Argentina farmers will lift their blockade on grain export sales starting Monday, leaders of leading farm groups confirmed Saturday. On Friday, the farm groups issued a press release hinting at lifting the strike.

 

The committee has decided to "keep blocking the sale of grains for export until Sunday night, and from then we will remain in a state of alert and mobilization," the release said.

 

Index funds increased their net long CBOT soybean futures and options positions combined, which now total 164,325 contracts as of June 3, down from 165,530 the prior week, according to the Commodity Futures Trading Commission, as reported Friday in its supplemental commitment of traders report. Traditional large speculative traders were net long 90,556 contracts compared with net longs of 84,169 in the previous week. Commercials held net short combined futures and options positions totaling 216,965 contracts, up from the previous week's 215,377 contracts.

 

On tap for Monday, the U.S. Department of Agriculture is scheduled to release its weekly export inspections report at 11 a.m.
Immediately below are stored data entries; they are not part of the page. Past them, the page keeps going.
Simulation summary

[RPBE] YCdGaGe in P-3m1, (0001) surface: adsorption energy of atomic oxygen at the GGA-RPBE level = 0.96 eV
[RPBE] AsCu3Te4 in Pmn21, (010) surface: adsorption energy of atomic oxygen at the GGA-RPBE level = 1.79 eV
[RPBE] L21 Pd2SnYb, (110) surface: adsorption energy of atomic oxygen at the GGA-RPBE level = -0.16 eV, RPBE adsorption energy of CO = -0.91 eV, RPBE ΔΔE_ads (O − CO) = 0.74 eV
[RPBE] AlGaPt2 in P21, (100) surface: adsorption energy of atomic oxygen at the GGA-RPBE level = 0.64 eV, RPBE adsorption energy of CO = -0.97 eV, RPBE ΔΔE_ads (O − CO) = 1.61 eV
[RPBE] Ag3Pt2 in R-3m, (0001) surface: adsorption energy of atomic oxygen at the GGA-RPBE level = 2.30 eV, RPBE adsorption energy of OOH = 4.24 eV, RPBE ΔΔE_ads (O − OOH) = -1.94 eV
[RPBE] AgO3Pt in Cmmm, (110) surface: adsorption energy of atomic oxygen at the GGA-RPBE level = 2.87 eV, adsorption energy of atomic chlorine at the GGA-RPBE level = -0.23 eV, DFT-RPBE ΔΔE_ads(O − Cl) = 3.10 eV
[RPBE] BaEuO2 in R-3m, (10-14) surface: adsorption energy of atomic oxygen at the GGA-RPBE level = 2.16 eV, RPBE adsorption energy of CO = -0.46 eV, RPBE ΔΔE_ads (O − CO) = 2.61 eV
[RPBE] NaLiRh5CuAu4In20 in Cm, (100) surface: adsorption energy of atomic oxygen at the GGA-RPBE level = 0.12 eV, RPBE adsorption energy of CO = -1.22 eV, RPBE ΔΔE_ads (O − CO) = 1.34 eV
[RPBE] AgO3Rh in R-3, (0001) surface (remark: relaxed again into space group C2/m, with a volume 12% larger than its try's): adsorption energy of atomic oxygen at the GGA-RPBE level = 3.40 eV, adsorption energy of atomic chlorine at the GGA-RPBE level = 0.54 eV, DFT-RPBE ΔΔE_ads(O − Cl) = 2.86 eV
[RPBE] Be5Pd2Rh4 in I4/mmm, (001) surface: adsorption energy of atomic oxygen at the GGA-RPBE level = -0.27 eV, adsorption energy of atomic nitrogen at the GGA-RPBE level = -0.08 eV, DFT-RPBE ΔΔE_ads(N − O) = 0.19 eV
[RPBE] GeLi2Pt4Si in P4/mmm, (001) surface: adsorption energy of atomic oxygen at the GGA-RPBE level = 0.44 eV, RPBE adsorption energy of CO = -0.26 eV, RPBE ΔΔE_ads (O − CO) = 0.70 eV
[RPBE] B8PtTa7 in Pmmn, (001) surface: adsorption energy of atomic oxygen at the GGA-RPBE level = 0.80 eV, RPBE adsorption energy of OH = 0.27 eV, RPBE ΔΔE_ads (O − OH) = 0.54 eV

Simulation summary

| Formula | Case | Method | Remark | Ground-state Bader charge of C [e] | Bader charge on core-ionised C, counting the hole's positive charge [e] | ΔN_Bader of the adsorbate (core-hole state minus ground state, overestimates charge transfer) | Range of initial-state C 1s core-level shifts among like atoms (max − min) [eV] |
|---|---|---|---|---|---|---|---|
| OH-terminated amorphous SiO2 (4.1 OH nm⁻²) | C atom (in C12H31MoN4; bonded to 3 H and C; one of 6 alike) of reacted Mo(NtBu)2(NMe2)2 (turned into C12H31MoN4 (with H from the slab, on O)), adsorption density 0.34 nm⁻² | r2SCAN on r2SCAN+rVV10 geometries | one small patch, and a learned potential made the glass; the surface is metastable, as it has a lower form; other products may be lower | 0.01 | -1.10 | 0.07 | 0.35 |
Computed values

At the GGA-PBE level, defect chalcopyrite HgIn2Te4 shows a mean atomic volume of 37.2 Å³/atom. Measurements on it find a volume of 33.81 Å³/atom (diffraction).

Calculated properties

AuFeOS (Cmme) (on the lattice of AuFeOSe) was studied in DFT (PBE), where its magnetic moment equals 0.00 μB/atom.
CuWSe4 (P-1) was studied in DFT (PBE), where its average volume per atom equals 22.3 Å^3/atom.
Within vdW-DF-cx, WMoSe4 (P-6m2) (+3% (0001) biaxial strain) is found to have an average volume per atom of 21.7 Å^3/atom.
Within HSE06@PBE, In6WO12 (R-3) (+1.5% biaxial strain in the (0001) plane, other dimensions held) is found to have a calculated minimum direct band gap of 3.572 eV.
antimony telluride (R-3m) was studied in PET-MAD-S 1.6+D3(BJ) (machine-learned potential), where its lowest zone-center optical phonon frequency (negative if imaginary) equals 51.59 cm-1.
NbReSTe3 (P3m1) was studied in r2SCAN+rVV10, where its density ρ equals 7.905 g/cm³, its ⟨dNN⟩ equals 2.649 Å, its a equals 3.553 Å, its unit cell dimension c equals 13.34 Å and its average nearest-neighbor distance at the 6-coordinate Nb site equals 2.777 Å.
Within HSE06 hybrid DFT, WSn3Se8 (P-3m1) is found to have a calculated VBM–CBM gap of 0.00 eV.
InGa4YN6 (P3m1) was studied in MACE-MPA-0 (machine-learned potential), where its ΔHf equals -0.48 eV atom⁻¹.
HfTiSn2O8 (P3m1) (under uniaxial strain of +0.5% in the [0001] direction) was studied in DFT (PBE), where its average lateral strain equals -0.198 %.
HfZr3N4 (Pm-3m) was studied in PET-OMAD-S (machine-learned potential), where its lowest zone-center optical phonon frequency (negative if imaginary) equals 159.0 cm-1.
Within RPBE, WMoP2Cl2 (P-6m2) is found to have a density of electronic states g(E) within roughly 0.2 eV on either side of the Fermi level of 0.816 states/eV per atom.
MgZnTe2 (P3m1) was studied in DFT (PBEsol) (remark: doubtful), where its ε∞ (isotropic average) equals 7.210.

EDT and its weekly crop progress report at 4 p.m. EDT.

 

In overseas markets, crude palm oil futures on Malaysia's derivatives exchange rose 2.8% Monday on strong support from soybean oil and crude, but ended off highs on a weak export outlook and expectations of higher inventories, said market participants. The benchmark August contract on the Bursa Malaysia Derivatives ended MYR60 higher at MYR3,660 a metric tonne.